Surface photosensitization enabled by embedded plasmonic nanoparticles in ferroelectric crystals for laser-induced periodic surface structures

Dielectric crystals, despite their rich optical properties and great potential in integrated optoelectronics, had generally fallen behind the competing photonic platforms, mainly due to the significant difficulties of material processing. By combining the unique capabilities of ion implantation in photosensitization and femtosecond laser direct writing (FsLDW) in nanostructuring, in this study, we propose an innovative methodology harnessing the high energy of focused femtosecond laser and the localized surface plasmon resonance (LSPR) of embedded metal nanoparticles (NPs).
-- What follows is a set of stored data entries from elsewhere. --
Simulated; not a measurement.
{"formula": "NaLaSe2", "space_group": "R-3m", "property": "spin–orbit splittings at the band edges", "method": {"name": "r²SCAN with spin–orbit coupling", "program": "dft", "known_error": "In our tests on 11 semiconductors with no atom heavier than tellurium, r²SCAN's split-off energies were typically 5% under the measured ones (in Carrier and Wei, arXiv:cond-mat/0403409), while its gaps are usually too narrow, and its spin splittings have had only one test against measurement (Sakano et al., arXiv:1205.3005)."}, "notes": ["The bands, and so the gap, were made self-consistent with spin–orbit coupling, with no atom moved.", "The crystal has an inversion, which with time reversal keeps every level twofold, so no band's spins are split.", "Coordinates of k are in the reciprocal axes of the conventional cell.", "The remaining notes are on the crystal's structure and ground state.", "The gap in r²SCAN+rVV10 is typically 20 to 30% too narrow, by our tests."], "values": {"r²SCAN_gap_without_the_coupling_eV": 2.48, "r²SCAN_gap_with_the_coupling_eV": 2.41, "valence_top_at": "Γ", "conduction_bottom_at": "zone-boundary point k = (0, 0.5, 1)", "valence_spin_splitting_meV": 0, "valence_spin_splitting_coefficient_α_eV_Å": 0, "conduction_spin_splitting_meV": 0, "conduction_spin_splitting_coefficient_α_eV_Å": 0}, "structure": {"cell": {"a": 4.351, "c": 20.517}, "sites": [["Na", "3a", 0, 0, 0], ["La", "3b", 0, 0, 0.5], ["Se", "6c", 0, 0, 0.2474]], "relaxed_in": "r²SCAN+rVV10", "starting_structure": "a calculated one from the Materials Project"}, "ground_state": {"method": "r²SCAN+rVV10", "program": "dft", "energy_above_hull_meV_per_atom": 0, "magnetic_order": "none"}, "notes_on_the_results": {"notes": ["Without the coupling, neither edge is a threefold level that lies clear of the other bands, so no split-off energy is given."]}, "run_times": {"this_property": ["r²SCAN single point, 2 runs (4 atoms): 5 s (108 k-points) and 7 s (392 k-points) on 4 vCPUs (AMD EPYC).", "r²SCAN single point with band energies, 2 runs (4 atoms, 108 k-points): 7 s (bands at 30 k-points) and 8 s (bands at 69 k-points) on 4 vCPUs (AMD EPYC).", "r²SCAN+SOC single point with band energies (4 atoms, 108 k-points, with a search for the band edges over many further k-points): 7 s on 16 vCPUs (AMD EPYC).", "Together these used 3.7 vCPU-minutes."]}}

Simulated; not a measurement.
{"formula": "BaNi2(PO4)2", "space_group": "R-3", "property": "vacancy", "of": {"defect": "Ba vacancy", "charge": 0}, "method": {"name": "r²SCAN+U (U = 2.4 eV on Ni) supercell, relaxed in a fixed cell", "program": "dft", "known_error": ""}, "notes": ["It is in an antiferromagnetic supercell of 91 atoms that repeats every 10.7 Å.", "In the compound the chemical potential of Ba is at most its element's, and wherever it is lower, the vacancy costs less by as much.", "Only the neutral defect was calculated, though in a crystal with a gap a charged one may cost less.", "The remaining notes are on the crystal's structure and ground state.", "In our tests on oxides of divalent Mn or Ni, the gap in r²SCAN with a U was mostly too narrow, by up to 1.8 eV.", "r²SCAN+U can choose the wrong magnetic order, or give one to a crystal that really has none."], "values": {"formation_energy_with_its_atom_put_in_its_element_eV": 11.83, "element_as": "bcc Ba (space group Im-3m)", "change_of_net_moment_muB": 2.0}, "structure": {"cell": {"a": 4.809, "c": 23.379}, "sites": [["Ba", "3a", 0, 0, 0], ["Ni", "6c", 0, 0, 0.1688], ["P", "6c", 0, 0, 0.4268], ["O", "6c", 0, 0, 0.362], ["O", "18f", 0.0088, 0.3111, 0.5517]], "relaxed_in": "r²SCAN+U (U = 2.4 eV on Ni)", "starting_structure": "a measured one from the Crystallography Open Database"}, "ground_state": {"method": "r²SCAN+U", "program": "dft", "energy_above_hull_meV_per_atom": 0, "magnetic_order": "antiferromagnetic"}, "notes_on_the_results": {"notes": ["Relaxing moves the nearest atoms: 12 O by 0.03 to 0.17 Å outwards.", "The crystal's gap in r²SCAN+U is 4.33 eV, and the vacancy leaves 2.0 empty states about 0.2 eV above the valence band. Further empty levels lie down to about 0.3 eV under the conduction band, and its filled levels lie up to about 0.1 eV above the valence band.", "If Ba's charge in the crystal is +2, as was assumed, its vacancy leaves two holes. A U can hold them on single atoms, so relaxations were started with them on chosen atoms, and with none chosen. In the lowest, no single atom with a U takes up much of them. Of the four starts, two ended in that state. The start on 2 Ni at 3.9 Å ended with them on no single atom with a U, 0.05 eV higher, and with a net moment of 0.0 μB in the cell against the lowest's 2.0. The start with none chosen ended with them on no single atom with a U, 0.05 eV higher, and with a net moment of 0.0 μB in the cell against the lowest's 2.0. No start put a lone hole on a single anion. Other placements may be lower.", "A learned potential (PET-OMat) gave DFT its first guess, and found no other low minimum by pushing the atoms around this vacancy. Two further starting structures for DFT had a new bond between two of the vacancy's anions. Those gave no clearly lower form."]}, "run_times": {"this_property": ["The learned potential PET-OMat, relaxations of a supercell with a vacancy (90 atoms, 1 defect position): 84 s on 16 vCPUs (Intel Xeon).", "r²SCAN+U relaxation in a fixed cell, 12 runs (9 k-points, spin-polarised): from 58 s (90 atoms, 5 steps) to 8.0 min (90 atoms, 14 steps) on 16 vCPUs, summing to 51 min.", "r²SCAN+U single point, 2 runs (13 atoms, spin-polarised): 9 s (63 k-points) and 38 s (189 k-points) on 4 vCPUs.", "r²SCAN+U single point (90 atoms, 3×3×3 k-mesh, spin-polarised): 5.7 min on 16 vCPUs (Intel Xeon).", "Together these used 16 vCPU-hours.", "Its runs, timed or not, include those on the perfect crystal, but not any shared ones behind its element's energy."]}}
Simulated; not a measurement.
{"formula": "Na2HgCdF8", "space_group": "P-1", "property": "band gap", "method": {"name": "HSE06, without phonons or spin–orbit coupling", "program": "dft", "known_error": "We have no test on such magnets, and in our tests on 44 magnetic insulators of 3d metals HSE06 missed the measured gap by 0.7 eV on average."}, "notes": ["The least direct gap is taken within one spin.", "HSE06 with spin–orbit coupling isn't set up here for magnets.", "Spin–orbit coupling, which is left out, may change this gap.", "Coordinates of k are in the reciprocal axes of the conventional cell.", "The remaining notes are on the crystal's structure and ground state.", "Without a U, r²SCAN can turn an insulating oxide or halide with moments into a metal.", "r²SCAN can give a metal moments that are too large, or that the real one lacks, and can choose the wrong order."], "values": {"band_gap_eV": 0.49, "gap_type": "indirect", "valence_top_at": "zone-boundary point k = (0.5, 0, 0.5)", "conduction_bottom_at": "zone-boundary point k = (0, 0, 0.5)", "least_direct_gap_eV": 0.54, "least_direct_gap_at": "zone-boundary point k = (0, 0.5, 0.5)", "band_gap_with_spin_orbit_eV": null, "sizes_of_the_largest_moments_within_atomic_spheres_μB": {"Hg": 0.34, "F": 0.2, "Cd": 0.19}}, "structure": {"cell": {"a": 3.86, "b": 5.425, "c": 7.762, "alpha": 83.59, "beta": 88.55, "gamma": 83.7}, "sites": [["Na", "2i", 0.4986, 0.4929, 0.2597], ["Hg", "1a", 0, 0, 0], ["Cd", "1b", 0, 0, 0.5], ["F", "2i", 0.0437, 0.2469, 0.2745], ["F", "2i", 0.0586, 0.2268, 0.7756], ["F", "2i", 0.4399, 0.7596, 0.9774], ["F", "2i", 0.4635, 0.766, 0.4705]], "relaxed_in": "r²SCAN", "starting_structure": "a calculated one from the Alexandria database"}, "ground_state": {"method": "r²SCAN", "program": "dft", "energy_above_hull_meV_per_atom": 34, "band_gap_eV": 0.0, "band_gap_with_spin_orbit_eV": 0.0, "magnetic_order": "ferrimagnetic", "kind_of_order_is_decided_in_this_method": false}, "notes_on_the_results": {"notes": ["Both edges belong to the spin of the positive moments.", "The remaining notes are on the crystal's structure and ground state.", "The ground state's Fermi level lies about 0.2 eV above a gap of about 0.3 eV, with 1 electron between them for every 12 atoms, and about 0.3 eV below a gap of about 0.4 eV, with 1 hole between them for every 12 atoms."]}, "run_times": {"this_property": ["HSE06 single point with band energies, 2 runs (12 atoms, 105 k-points, spin-polarised): 70 s (bands at 7 k-points) and 1.7 min (bands at 17 k-points) on 16 vCPUs (Intel Xeon)."]}}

Such a combination leverages the ion-implantation-induced lattice damage as well as the LSPR-induced enhanced near-field enhancement and photothermal effects to relax the parameter threshold for laser-induced periodic surface structure formation in LiTaO3. To investigate the origin of such a "threshold lowering" phenomenon, ion-implantation-induced softened phonon modes and lattice distortion as well as FsLDW-induced self-assembly of NPs and ferroelectric domain inversion are both analyzed, and the synergistic action of these effects is found to be the key factor. Since both ion implantation and FsLDW feature a wide range material applicability and parameter flexibility, our work is an approach of surface multifunctionalization and nanostructuring of dielectric crystal families.